Anjum Niaz: Ah Faiz!

Agha Nasir’s book event was at the Pakistan Academy of Letters whose guardian is the polite Iftifkhar Arif (one hears the PPP wants its own man there now, and hopes it’s not some philistine). The book is a revelation. A juxtaposition of Faiz’s poetry and humanism. It casts the great poet in the centre and names the dramatis personae that came into his life and then exited the stage. The raconteur does not call his book a book of research or a critique. Instead, he calls it a labour of love, a “debt that he owed” to their friendship. Indeed, Agha Nasir has paid his ultimate tribute to his friendship in telling the world why, where, when, which, what, and how Faiz’s 100 best poems got written.

The author has framed his narration with a dignified charm. Agha Nasir scanned Faiz’s letters, correspondence and family papers. He went to his daughters Salima and Moneeza in Lahore to corroborate anecdotes he had collected from various sources. He dug deep to unearth gems that lay hidden and would have never come to light had he himself not excavated. Once the facts were in place, checked and rechecked, the book was born. And it was launched.

Yusuf Jamal was the chief speaker. “Who is this old man trying to imitate you?” asked Yusuf’s bride on their wedding day. But first, who is this Yusuf Jamal? Iftikhar Arif introduced him to us. He is a Faiz clone. He even recites Faiz’s verses in the same tone, tenor and verve.
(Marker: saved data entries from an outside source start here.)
Relaxed structures: CaCu2O3

In CaCu2O3, one Ca atom in 8 was replaced by Nb or Ta. All runs used one cell of 48 atoms, in which the atoms and the lattice relaxed.

CaCu2O3 (Pmmn), relaxed in HSEsol:
{"group": "Pmmn", "origin": 2, "cell": {"a": 4.02, "b": 10.158, "c": 3.476}, "sites": [["Ca", "2a", 0.25, 0.25, 0.1146], ["Cu", "4e", 0.25, 0.5845, 0.3797], ["O", "2b", 0.25, 0.75, 0.1643], ["O", "4e", 0.25, 0.0836, 0.5952]]}

Nb substituting for Ca in CaCu2O3 (Pmmn), 1 in 8, relaxed in r2SCAN:
{"group": "Amm2", "cell": {"a": 9.743, "b": 8.562, "c": 14.008}, "sites": [["Ca", "2a", 0, 0, 0.2241], ["Ca", "2a", 0, 0, 0.4758], ["Ca", "2a", 0, 0, 0.7318], ["Ca", "4e", 0.5, 0.2473, 0.775], ["Ca", "4e", 0.5, 0.2474, 0.5248], ["Cu", "4c", 0.331, 0, 0.911], ["Cu", "4c", 0.3321, 0, 0.6552], ["Cu", "4c", 0.3343, 0, 0.152], ["Cu", "4c", 0.3355, 0, 0.4049], ["Cu", "8f", 0.1641, 0.2372, 0.3434], ["Cu", "8f", 0.1655, 0.2431, 0.5895], ["Nb", "2a", 0, 0, 0.9839], ["O", "2b", 0.5, 0, 0.2187], ["O", "2b", 0.5, 0, 0.4683], ["O", "2b", 0.5, 0, 0.7158], ["O", "2b", 0.5, 0, 0.9712], ["O", "4c", 0.1359, 0, 0.884], ["O", "4c", 0.1524, 0, 0.0912], ["O", "4c", 0.1578, 0, 0.6029], ["O", "4c", 0.1643, 0, 0.3498], ["O", "4d", 0, 0.2314, 0.0166], ["O", "4d", 0, 0.2473, 0.2752], ["O", "8f", 0.333, 0.2242, 0.8998], ["O", "8f", 0.3339, 0.2236, 0.1486]]}

Nb substituting for Ca in CaCu2O3 (Pmmn), 1 in 8, relaxed in PBEsol:
{"group": "Amm2", "cell": {"a": 9.685, "b": 8.531, "c": 13.984}, "sites": [["Ca", "2a", 0, 0, 0.2239], ["Ca", "2a", 0, 0, 0.476], ["Ca", "2a", 0, 0, 0.7316], ["Ca", "4e", 0.5, 0.2472, 0.5247], ["Ca", "4e", 0.5, 0.2474, 0.7751], ["Cu", "4c", 0.3311, 0, 0.9107], ["Cu", "4c", 0.3323, 0, 0.6552], ["Cu", "4c", 0.3344, 0, 0.1517], ["Cu", "4c", 0.3352, 0, 0.4049], ["Cu", "8f", 0.1636, 0.238, 0.3439], ["Cu", "8f", 0.1656, 0.2427, 0.5892], ["Nb", "2a", 0, 0, 0.9841], ["O", "2b", 0.5, 0, 0.2189], ["O", "2b", 0.5, 0, 0.468], ["O", "2b", 0.5, 0, 0.716], ["O", "2b", 0.5, 0, 0.9715], ["O", "4c", 0.1363, 0, 0.8834], ["O", "4c", 0.1527, 0, 0.091], ["O", "4c", 0.1576, 0, 0.603], ["O", "4c", 0.1638, 0, 0.3498], ["O", "4d", 0, 0.2317, 0.0173], ["O", "4d", 0, 0.2474, 0.2753], ["O", "8f", 0.3336, 0.2244, 0.8999], ["O", "8f", 0.3343, 0.2247, 0.1484]]}

Nb substituting for Ca in CaCu2O3 (Pmmn), 1 in 8, relaxed in HSE06:
{"group": "Amm2", "cell": {"a": 9.676, "b": 8.76, "c": 14.112}, "sites": [["Ca", "2a", 0, 0, 0.2294], ["Ca", "2a", 0, 0, 0.4815], ["Ca", "2a", 0, 0, 0.7375], ["Ca", "4e", 0.5, 0.2462, 0.5184], ["Ca", "4e", 0.5, 0.2472, 0.7699], ["Cu", "4c", 0.3311, 0, 0.9072], ["Cu", "4c", 0.3319, 0, 0.6571], ["Cu", "4c", 0.3344, 0, 0.4059], ["Cu", "4c", 0.3357, 0, 0.1478], ["Cu", "8f", 0.1647, 0.2332, 0.3432], ["Cu", "8f", 0.1653, 0.2424, 0.5923], ["Nb", "2a", 0, 0, 0.9888], ["O", "2b", 0.5, 0, 0.2131], ["O", "2b", 0.5, 0, 0.4681], ["O", "2b", 0.5, 0, 0.7184], ["O", "2b", 0.5, 0, 0.9669], ["O", "4c", 0.1343, 0, 0.8914], ["O", "4c", 0.1528, 0, 0.0954], ["O", "4c", 0.1569, 0, 0.6067], ["O", "4c", 0.1616, 0, 0.3539], ["O", "4d", 0, 0.2285, 0.0192], ["O", "4d", 0, 0.2476, 0.2739], ["O", "8f", 0.3343, 0.2126, 0.8958], ["O", "8f", 0.3372, 0.2109, 0.1444]]}

Nb substituting for Ca in CaCu2O3 (Pmmn), 1 in 8, relaxed in HSEsol:
{"group": "Amm2", "cell": {"a": 9.541, "b": 8.653, "c": 13.883}, "sites": [["Ca", "2a", 0, 0, 0.2653], ["Ca", "2a", 0, 0, 0.5217], ["Ca", "2a", 0, 0, 0.7737], ["Ca", "4e", 0.5, 0.2453, 0.4779], ["Ca", "4e", 0.5, 0.2477, 0.2267], ["Cu", "4c", 0.331, 0, 0.0905], ["Cu", "4c", 0.3322, 0, 0.3418], ["Cu", "4c", 0.3346, 0, 0.5941], ["Cu", "4c", 0.3352, 0, 0.8505], ["Cu", "8f", 0.1643, 0.2343, 0.6573], ["Cu", "8f", 0.1657, 0.2403, 0.4096], ["Nb", "2a", 0, 0, 0.0134], ["O", "2b", 0.5, 0, 0.0292], ["O", "2b", 0.5, 0, 0.2788], ["O", "2b", 0.5, 0, 0.5303], ["O", "2b", 0.5, 0, 0.7838], ["O", "4c", 0.1357, 0, 0.1139], ["O", "4c", 0.1541, 0, 0.908], ["O", "4c", 0.1582, 0, 0.3959], ["O", "4c", 0.163, 0, 0.6494], ["O", "4d", 0, 0.2298, 0.9839], ["O", "4d", 0, 0.2471, 0.7282], ["O", "8f", 0.3331, 0.2136, 0.1009], ["O", "8f", 0.3356, 0.212, 0.8528]]}

Ta substituting for Ca in CaCu2O3 (Pmmn), 1 in 8, relaxed in r2SCAN:
{"group": "Amm2", "cell": {"a": 9.732, "b": 8.571, "c": 14.001}, "sites": [["Ca", "2a", 0, 0, 0.2679], ["Ca", "2a", 0, 0, 0.5245], ["Ca", "2a", 0, 0, 0.7756], ["Ca", "4e", 0.5, 0.2474, 0.2249], ["Ca", "4e", 0.5, 0.2475, 0.4748], ["Cu", "4c", 0.3308, 0, 0.0887], ["Cu", "4c", 0.3322, 0, 0.3445], ["Cu", "4c", 0.3339, 0, 0.848], ["Cu", "4c", 0.3357, 0, 0.5949], ["Cu", "8f", 0.164, 0.2375, 0.6563], ["Cu", "8f", 0.1658, 0.242, 0.4111], ["O", "2b", 0.5, 0, 0.0286], ["O", "2b", 0.5, 0, 0.2836], ["O", "2b", 0.5, 0, 0.5311], ["O", "2b", 0.5, 0, 0.7814], ["O", "4c", 0.1359, 0, 0.1163], ["O", "4c", 0.1509, 0, 0.91], ["O", "4c", 0.1578, 0, 0.3973], ["O", "4c", 0.1647, 0, 0.6506], ["O", "4d", 0, 0.2316, 0.9848], ["O", "4d", 0, 0.2469, 0.7248], ["O", "8f", 0.333, 0.224, 0.0998], ["O", "8f", 0.3336, 0.2236, 0.8512], ["Ta", "2a", 0, 0, 0.0147]]}

Ta substituting for Ca in CaCu2O3 (Pmmn), 1 in 8, relaxed in PBEsol:
{"group": "Amm2", "cell": {"a": 9.677, "b": 8.545, "c": 13.977}, "sites": [["Ca", "2a", 0, 0, 0.2245], ["Ca", "2a", 0, 0, 0.4757], ["Ca", "2a", 0, 0, 0.7321], ["Ca", "4e", 0.5, 0.2473, 0.5249], ["Ca", "4e", 0.5, 0.2475, 0.775], ["Cu", "4c", 0.3311, 0, 0.9109], ["Cu", "4c", 0.3323, 0, 0.6553], ["Cu", "4c", 0.3341, 0, 0.1516], ["Cu", "4c", 0.3354, 0, 0.405], ["Cu", "8f", 0.1636, 0.2382, 0.3442], ["Cu", "8f", 0.1659, 0.2416, 0.5888], ["O", "2b", 0.5, 0, 0.2189], ["O", "2b", 0.5, 0, 0.4686], ["O", "2b", 0.5, 0, 0.7164], ["O", "2b", 0.5, 0, 0.9716], ["O", "4c", 0.1362, 0, 0.883], ["O", "4c", 0.1514, 0, 0.09], ["O", "4c", 0.1576, 0, 0.603], ["O", "4c", 0.1642, 0, 0.3495], ["O", "4d", 0, 0.2321, 0.0161], ["O", "4d", 0, 0.247, 0.2755], ["O", "8f", 0.3336, 0.224, 0.9001], ["O", "8f", 0.3342, 0.2243, 0.1486], ["Ta", "2a", 0, 0, 0.9855]]}

Ta substituting for Ca in CaCu2O3 (Pmmn), 1 in 8, relaxed in HSE06:
{"group": "Amm2", "cell": {"a": 9.652, "b": 8.776, "c": 14.099}, "sites": [["Ca", "2a", 0, 0, 0.2291], ["Ca", "2a", 0, 0, 0.481], ["Ca", "2a", 0, 0, 0.7379], ["Ca", "4e", 0.5, 0.246, 0.5192], ["Ca", "4e", 0.5, 0.2475, 0.77], ["Cu", "4c", 0.3308, 0, 0.9081], ["Cu", "4c", 0.332, 0, 0.6576], ["Cu", "4c", 0.3348, 0, 0.4059], ["Cu", "4c", 0.3354, 0, 0.1476], ["Cu", "8f", 0.1642, 0.2344, 0.3444], ["Cu", "8f", 0.1661, 0.2395, 0.5911], ["O", "2b", 0.5, 0, 0.2135], ["O", "2b", 0.5, 0, 0.4691], ["O", "2b", 0.5, 0, 0.7195], ["O", "2b", 0.5, 0, 0.9679], ["O", "4c", 0.1349, 0, 0.8892], ["O", "4c", 0.1514, 0, 0.0934], ["O", "4c", 0.1568, 0, 0.6064], ["O", "4c", 0.1624, 0, 0.3529], ["O", "4d", 0, 0.2292, 0.0171], ["O", "4d", 0, 0.2463, 0.2745], ["O", "8f", 0.3343, 0.2121, 0.8966], ["O", "8f", 0.3369, 0.211, 0.1448], ["Ta", "2a", 0, 0, 0.9906]]}

Ta substituting for Ca in CaCu2O3 (Pmmn), 1 in 8, relaxed in HSEsol:
{"group": "Amm2", "cell": {"a": 9.529, "b": 8.662, "c": 13.874}, "sites": [["Ca", "2a", 0, 0, 0.2263], ["Ca", "2a", 0, 0, 0.4779], ["Ca", "2a", 0, 0, 0.7348], ["Ca", "4e", 0.5, 0.2454, 0.5227], ["Ca", "4e", 0.5, 0.2479, 0.7733], ["Cu", "4c", 0.3308, 0, 0.9098], ["Cu", "4c", 0.3323, 0, 0.6584], ["Cu", "4c", 0.3349, 0, 0.1495], ["Cu", "4c", 0.335, 0, 0.4062], ["Cu", "8f", 0.164, 0.2353, 0.3437], ["Cu", "8f", 0.1664, 0.2381, 0.5895], ["O", "2b", 0.5, 0, 0.2164], ["O", "2b", 0.5, 0, 0.4706], ["O", "2b", 0.5, 0, 0.7219], ["O", "2b", 0.5, 0, 0.9708], ["O", "4c", 0.1362, 0, 0.8844], ["O", "4c", 0.153, 0, 0.0906], ["O", "4c", 0.1581, 0, 0.6039], ["O", "4c", 0.1638, 0, 0.3499], ["O", "4d", 0, 0.2303, 0.0145], ["O", "4d", 0, 0.2462, 0.2726], ["O", "8f", 0.3332, 0.2132, 0.8997], ["O", "8f", 0.3354, 0.2119, 0.1475], ["Ta", "2a", 0, 0, 0.988]]}

Relaxed structures: Cmcm TiSi2(010) on Pm-3n Mo3Ge(100)

2 cells of TiSi2(010) on 1 of Mo3Ge(100), with [101] along [010]; the film is strained by −1.0% and −2.1% in the plane and +0.9% along its normal. The learned potential PET-MAD placed the film on the substrate, for up to three pairs of terminations. DFT then relaxed up to 6 Å on each side of the interface, with the rest of the substrate held and the rest of the film rigid, and the same atoms of each slab alone.

The interface (5 Ge, 15 Mo, 16 Si and 8 Ti atoms), relaxed in r2SCAN+rVV10:
44
Lattice="4.9318 0 0 0 4.9318 0 0 0 38.4" pbc="T T F"
Ge 2.466 2.467 7.133
Mo 3.692 0.001 7.345
Mo 1.244 4.929 7.348
Mo 0.002 2.466 8.138
Ge 0.002 0.001 9.622
Mo 2.467 1.24 9.562
Mo 2.467 3.697 9.563
Mo 0 2.466 10.696
Mo 1.233 0 11.979
Mo 3.699 0 11.979
Ge 2.466 2.466 11.979
Mo 4.929 2.461 13.194
Mo 2.464 1.23 14.428
Mo 2.459 3.701 14.446
Ge 4.925 4.923 14.44
Mo 0.002 2.451 15.647
Ge 2.488 2.402 16.922
Mo 1.22 4.928 16.873
Mo 3.685 4.915 16.896
Mo 0.062 2.409 18.095
Si 2.375 4.064 19.009
Ti 2.449 1.595 19.623
Ti 4.834 4.447 19.753
Si 4.889 1.912 20.505
Si 1.316 0.456 21.721
Si 3.405 3.268 21.658
Ti 3.683 0.706 22.559
Ti 1.062 3.016 22.574
Si 2.379 1.858 24.538
Si 2.37 4.326 24.54
Si 4.831 4.327 24.542
Si 4.839 1.865 24.57
Ti 1.136 0.626 26.563
Ti 3.602 3.092 26.563
Si 3.603 0.626 27.194
Si 1.137 3.091 27.194
Si 2.37 1.859 28.829
Si 4.835 4.325 28.829
Ti 4.836 1.858 29.333
Ti 2.37 4.324 29.333
Si 1.137 0.627 31.368
Si 3.606 0.625 31.378
Si 1.14 3.091 31.378
Si 3.603 3.093 31.368

The strained slab of Cmcm TiSi2(010) alone (16 Si and 8 Ti atoms), relaxed in r2SCAN+rVV10:
24
Lattice="4.9318 0 0 0 4.9318 0 0 0 25.6" pbc="T T F"
Si 2.353 4.31 6.516
Ti 2.352 1.844 6.957
Ti 4.819 4.31 6.957
Si 4.818 1.844 7.476
Si 1.245 0.486 8.857
Si 3.459 3.203 8.856
Ti 3.651 0.677 9.681
Ti 1.053 3.011 9.681
Si 2.352 1.844 11.658
Si 4.817 1.844 11.681
Si 2.352 4.31 11.662
Si 4.817 4.31 11.658
Ti 1.119 0.612 13.689
Ti 3.585 3.077 13.689
Si 3.585 0.611 14.32
Si 1.119 3.076 14.32
Si 2.352 1.844 15.954
Si 4.818 4.31 15.954
Ti 4.819 1.843 16.458
Ti 2.353 4.309 16.458
Si 1.119 0.612 18.494
Si 3.588 0.61 18.503
Si 1.122 3.075 18.503
Si 3.585 3.078 18.494

The interface (5 Ge, 15 Mo, 16 Si and 8 Ti atoms), relaxed in r2SCAN+rVV10:
44
Lattice="4.9318 0 0 0 4.9318 0 0 0 38.4" pbc="T T F"
Mo 0.004 2.466 6.852
Ge 4.928 0.002 7.567
Mo 2.466 1.224 8.041
Mo 2.464 3.707 8.036
Mo 0.002 2.467 9.161
Mo 1.209 0.001 10.354
Mo 3.724 0 10.351
Ge 2.469 2.468 10.426
Mo 0.002 2.465 11.638
Ge 0 0 12.844
Mo 2.466 1.233 12.844
Mo 2.466 3.699 12.844
Mo 0.006 2.466 14.128
Mo 3.696 0 15.248
Mo 1.244 0 15.257
Ge 2.473 2.466 15.276
Mo 0.001 2.464 16.708
Ge 4.893 4.931 17.643
Mo 2.469 1.219 17.658
Mo 2.469 3.709 17.659
Si 4.013 2.464 19.255
Si 1.348 4.93 19.651
Ti 1.428 2.465 20.245
Ti 3.819 4.929 20.244
Si 0.163 1.237 22.217
Si 2.638 1.236 22.224
Si 0.163 3.692 22.219
Si 2.638 3.693 22.22
Ti 1.405 4.931 24.242
Ti 3.872 2.465 24.254
Si 1.405 2.465 24.837
Si 3.871 4.931 24.837
Si 2.639 1.233 26.435
Si 0.173 3.699 26.435
Ti 0.173 1.232 27.014
Ti 2.639 3.698 27.014
Si 1.407 0.002 29.021
Si 3.873 0.004 29.029
Si 1.407 2.47 29.029
Si 3.873 2.468 29.021
Ti 2.635 1.233 30.993
Ti 0.169 3.699 30.993
Si 0.17 1.232 31.625
Si 2.635 3.698 31.625

The strained slab of Cmcm TiSi2(010) alone (16 Si and 8 Ti atoms), relaxed in r2SCAN+rVV10:
24
Lattice="4.9318 0 0 0 4.9318 0 0 0 25.6" pbc="T T F"
Si 1.423 0.005 6.861
Si 3.889 2.47 6.86
Ti 3.889 0.005 7.415
Ti 1.423 2.471 7.416
Si 0.191 1.237 9.39
Si 2.656 1.238 9.387
Si 0.19 3.704 9.387
Si 2.657 3.703 9.39
Ti 1.425 0.003 11.4
Ti 3.89 2.469 11.4
Si 3.89 0.003 12.007
Si 1.425 2.469 12.007
Si 2.658 1.237 13.605
Si 0.192 3.703 13.605
Ti 0.192 1.236 14.184
Ti 2.658 3.702 14.184
Si 1.427 0.006 16.191
Si 3.892 0.008 16.199
Si 1.426 2.474 16.199
Si 3.893 2.472 16.191
Ti 2.654 1.237 18.163
Ti 0.188 3.703 18.163
Si 0.189 1.236 18.795
Si 2.655 3.702 18.795

The interface (5 Ge, 15 Mo, 16 Si and 8 Ti atoms), relaxed in r2SCAN+rVV10:
44
Lattice="4.9318 0 0 0 4.9318 0 0 0 38.4" pbc="T T F"
Ge 2.466 2.467 7.244
Mo 3.692 0.001 7.456
Mo 1.244 4.929 7.46
Mo 0.002 2.466 8.25
Ge 0.002 0.001 9.734
Mo 2.467 1.24 9.674
Mo 2.467 3.697 9.675
Mo 0 2.466 10.808
Mo 1.233 0 12.091
Mo 3.699 0 12.091
Ge 2.466 2.466 12.091
Mo 4.931 2.466 13.277
Ge 4.931 0.001 14.592
Mo 2.465 1.228 14.556
Mo 2.465 3.706 14.556
Mo 0 2.467 15.704
Ge 2.465 2.467 17.003
Mo 1.254 0.006 17.095
Mo 3.676 4.929 17.09
Mo 4.93 2.468 18.14
Si 1.234 1.175 19.805
Si 3.698 1.182 19.815
Si 1.23 3.755 19.814
Si 3.694 3.762 19.805
Ti 2.464 2.469 21.784
Ti 4.93 0.003 21.862
Si 4.929 2.469 22.348
Si 2.464 0.003 22.466
Si 1.215 1.252 24.023
Si 3.712 3.686 24.023
Ti 3.697 1.236 24.624
Ti 1.231 3.702 24.624
Si 2.464 0.004 26.613
Si 4.931 0.003 26.618
Si 2.465 2.469 26.618
Si 4.93 2.47 26.613
Ti 1.229 1.235 28.573
Ti 3.695 3.701 28.573
Si 3.696 1.234 29.298
Si 1.23 3.7 29.298
Si 4.925 0.001 31.058
Si 2.459 2.467 31.058
Ti 2.46 0 31.224
Ti 4.926 2.466 31.224

The strained slab of Cmcm TiSi2(010) alone (16 Si and 8 Ti atoms), relaxed in r2SCAN+rVV10:
24
Lattice="4.9318 0 0 0 4.9318 0 0 0 25.6" pbc="T T F"
Si 1.23 1.237 7
Si 3.696 3.703 7.002
Si 3.695 1.237 7.058
Si 1.23 3.703 7.057
Ti 4.928 0.004 9.145
Ti 2.462 2.47 9.145
Si 2.462 0.004 9.58
Si 4.928 2.47 9.579
Si 1.229 1.237 11.247
Si 3.695 3.703 11.247
Ti 3.695 1.237 11.907
Ti 1.229 3.703 11.907
Si 2.463 0.005 13.895
Si 4.929 0.004 13.9
Si 2.463 2.47 13.9
Si 4.929 2.471 13.895
Ti 1.228 1.236 15.855
Ti 3.693 3.702 15.855
Si 3.694 1.235 16.58
Si 1.228 3.701 16.58
Si 4.923 0.002 18.34
Si 2.457 2.468 18.34
Ti 2.459 0.001 18.506
Ti 4.925 2.467 18.506

Relaxed crystal structures

Mn3TiN3 (Pm-3m), relaxed in r2SCAN:
{"group": "Pm-3m", "cell": {"a": 4.156}, "sites": [["Mn", "3c", 0, 0.5, 0.5], ["Ti", "1a", 0, 0, 0], ["N", "3d", 0.5, 0, 0]]}

Mn3TiN3 (Cmc21), relaxed in r2SCAN:
{"group": "Cmc2_1", "cell": {"a": 3.015, "b": 5.111, "c": 19.726}, "sites": [["Mn", "4a", 0, 0.007, 0], ["Mn", "4a", 0, 0.3055, 0.3597], ["Mn", "4a", 0, 0.3159, 0.7423], ["Ti", "4a", 0, 0.3442, 0.1207], ["N", "4a", 0, 0.0117, 0.1821], ["N", "4a", 0, 0.0267, 0.9015], ["N", "4a", 0, 0.3241, 0.5596]]}

Mn3ZrN3 (P63/mmc), relaxed in r2SCAN:
{"group": "P6_3/mmc", "cell": {"a": 3.302, "c": 17.482}, "sites": [["Mn", "2c", "1/3", "2/3", 0.25], ["Mn", "4f", "1/3", "2/3", 0.6325], ["Zr", "2a", 0, 0, 0], ["N", "2d", "1/3", "2/3", 0.75], ["N", "4f", "1/3", "2/3", 0.0719]]}

Mn3TiN3 (Pmmm), relaxed in r2SCAN:
{"group": "Pmmm", "cell": {"a": 2.915, "b": 4.193, "c": 5.761}, "sites": [["Ti", "1a", 0, 0, 0], ["N", "1e", 0, 0.5, 0], ["Mn", "2t", 0.5, 0.5, 0.2528], ["N", "2s", 0.5, 0, 0.2659], ["Mn", "1c", 0, 0, 0.5]]}

Mn3TiN3 (P2/m), relaxed in r2SCAN:
{"group": "P2/m", "cell": {"a": 5.085, "b": 3.004, "c": 9.877, "beta": 102.92}, "sites": [["Ti", "1a", 0, 0, 0], ["Ti", "1e", 0.5, 0.5, 0], ["N", "2m", 0.3866, 0, 0.1264], ["N", "2n", 0.8845, 0.5, 0.1222], ["Mn", "2m", 0.7658, 0, 0.2492], ["Mn", "2n", 0.2677, 0.5, 0.257], ["N", "2m", 0.1305, 0, 0.389], ["Mn", "1g", 0.5, 0, 0.5], ["Mn", "1f", 0, 0.5, 0.5]]}

Mn3TiN3 (P4/nmm), relaxed in r2SCAN:
{"group": "P4/nmm", "origin": 2, "cell": {"a": 2.978, "c": 16.207}, "sites": [["Ti", "2c", 0.25, 0.25, 0.0678], ["N", "2c", 0.25, 0.25, 0.9356], ["Mn", "2c", 0.25, 0.25, 0.8041], ["N", "2c", 0.25, 0.25, 0.1963], ["Mn", "2c", 0.25, 0.25, 0.3149], ["N", "2c", 0.25, 0.25, 0.4337], ["Mn", "2c", 0.25, 0.25, 0.5628]]}

Mn3TiN3 (P4/nmm), relaxed in r2SCAN:
{"group": "P4/nmm", "origin": 2, "cell": {"a": 2.976, "c": 81.336}, "sites": [["Ti", "2c", 0.25, 0.25, 0.0129], ["N", "2c", 0.25, 0.25, 0.0391], ["Ti", "2c", 0.25, 0.25, 0.0653], ["N", "2c", 0.25, 0.25, 0.0914], ["Ti", "2c", 0.25, 0.25, 0.1176], ["N", "2c", 0.25, 0.25, 0.1434], ["Mn", "2c", 0.25, 0.25, 0.167], ["N", "2c", 0.25, 0.25, 0.1907], ["Mn", "2c", 0.25, 0.25, 0.2163], ["Mn", "2c", 0.25, 0.25, 0.2656], ["N", "2c", 0.25, 0.25, 0.2912], ["Mn", "2c", 0.25, 0.25, 0.3149], ["N", "2c", 0.25, 0.25, 0.3387], ["Mn", "2c", 0.25, 0.25, 0.3643], ["Mn", "2c", 0.25, 0.25, 0.4136], ["N", "2c", 0.25, 0.25, 0.4392], ["Mn", "2c", 0.25, 0.25, 0.463], ["N", "2c", 0.25, 0.25, 0.4867], ["Mn", "2c", 0.25, 0.25, 0.5124], ["Mn", "2c", 0.25, 0.25, 0.5617], ["N", "2c", 0.25, 0.25, 0.5873], ["Mn", "2c", 0.25, 0.25, 0.611], ["N", "2c", 0.25, 0.25, 0.6348], ["Mn", "2c", 0.25, 0.25, 0.6604], ["Mn", "2c", 0.25, 0.25, 0.7097], ["N", "2c", 0.25, 0.25, 0.7353], ["Mn", "2c", 0.25, 0.25, 0.7591], ["N", "2c", 0.25, 0.25, 0.7828], ["Mn", "2c", 0.25, 0.25, 0.8086], ["Mn", "2c", 0.25, 0.25, 0.8565], ["N", "2c", 0.25, 0.25, 0.8827], ["Ti", "2c", 0.25, 0.25, 0.9089], ["N", "2c", 0.25, 0.25, 0.9349], ["Ti", "2c", 0.25, 0.25, 0.9609], ["N", "2c", 0.25, 0.25, 0.9869]]}

Mn3TiN3 (P4/mmm), relaxed in r2SCAN:
{"group": "P4/mmm", "cell": {"a": 2.99, "c": 16.046}, "sites": [["Mn", "1a", 0, 0, 0], ["N", "1c", 0.5, 0.5, 0], ["Ti", "2h", 0.5, 0.5, 0.1288], ["N", "2g", 0, 0, 0.1295], ["Mn", "2g", 0, 0, 0.2619], ["N", "2h", 0.5, 0.5, 0.2605], ["Mn", "2h", 0.5, 0.5, 0.3797], ["N", "1d", 0.5, 0.5, 0.5], ["Mn", "1b", 0, 0, 0.5]]}

Mn3TiN3 (P4/mmm), relaxed in r2SCAN:
{"group": "P4/mmm", "cell": {"a": 4.179, "c": 8.19}, "sites": [["Mn", "2f", 0, 0.5, 0], ["N", "1a", 0, 0, 0], ["N", "1c", 0.5, 0.5, 0], ["Ti", "2g", 0, 0, 0.2442], ["Mn", "2h", 0.5, 0.5, 0.2549], ["N", "4i", 0, 0.5, 0.2624], ["Mn", "2e", 0, 0.5, 0.5]]}

Mn3TiN3 (P4/nmm), relaxed in r2SCAN:
{"group": "P4/nmm", "origin": 2, "cell": {"a": 4.172, "c": 32.963}, "sites": [["Mn", "2a", 0.75, 0.25, 0], ["Mn", "2c", 0.25, 0.25, 0.0586], ["Mn", "2c", 0.25, 0.25, 0.1834], ["Mn", "2c", 0.25, 0.25, 0.3104], ["Mn", "2c", 0.25, 0.25, 0.4356], ["Mn", "2c", 0.25, 0.25, 0.9407], ["Mn", "4f", 0.75, 0.25, 0.1209], ["Mn", "4f", 0.75, 0.25, 0.2471], ["Mn", "4f", 0.75, 0.25, 0.3725], ["Ti", "2b", 0.75, 0.25, 0.5], ["Ti", "2c", 0.25, 0.25, 0.566], ["Ti", "2c", 0.25, 0.25, 0.6906], ["Ti", "2c", 0.25, 0.25, 0.8146], ["N", "2c", 0.25, 0.25, 0.5004], ["N", "2c", 0.25, 0.25, 0.6279], ["N", "2c", 0.25, 0.25, 0.7528], ["N", "2c", 0.25, 0.25, 0.8781], ["N", "4f", 0.75, 0.25, 0.0591], ["N", "4f", 0.75, 0.25, 0.1838], ["N", "4f", 0.75, 0.25, 0.3101], ["N", "4f", 0.75, 0.25, 0.4348]]}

But his bride, a St Joseph’s English-medium graduate, thought it was Faiz who was “imitating” her bridegroom while reciting poetry on their wedding night which according to Yusuf Jamal “stretched into the late hours.” His bride was rightly piqued for being upstaged by that “old man” on the most important occasion of her life!

Faiz’s poetry was inspired by the women he loved. Mujh se pehli se mohabbat mere mahboob na maang is one of them. It was written in honour of Dr Rasheed Jehan whom he had met while a lecturer at the MAO college in Amritsar. She gave him the Communist Party manifesto, gently nudging him to rise above himself and his amour to look at the larger picture around him depicting deprivation, exploitation and poverty. This became the turning point for the young Faiz. His poetry and his thinking changed forever.

Masood Mufti, another civil servant like Yusuf Jamal, is well known in the world of Urdu literature. He was a POW during the 1971 war. He like Faiz is a humanist who feels the pain of fellow humans. But he also wants change. He wants ordinary Pakistanis to be in charge of their destinies and not corrupt leaders who promise change but are dictators, even in civilian clothing.

He shared his innermost fears and hopes with us, as did Kishwar Naheed, the ever young-at-heart feminist. She spoke of the days when she’d visit Faiz in jail at Lahore. He lived in sub-human conditions. He’d always be smiling; never complaining.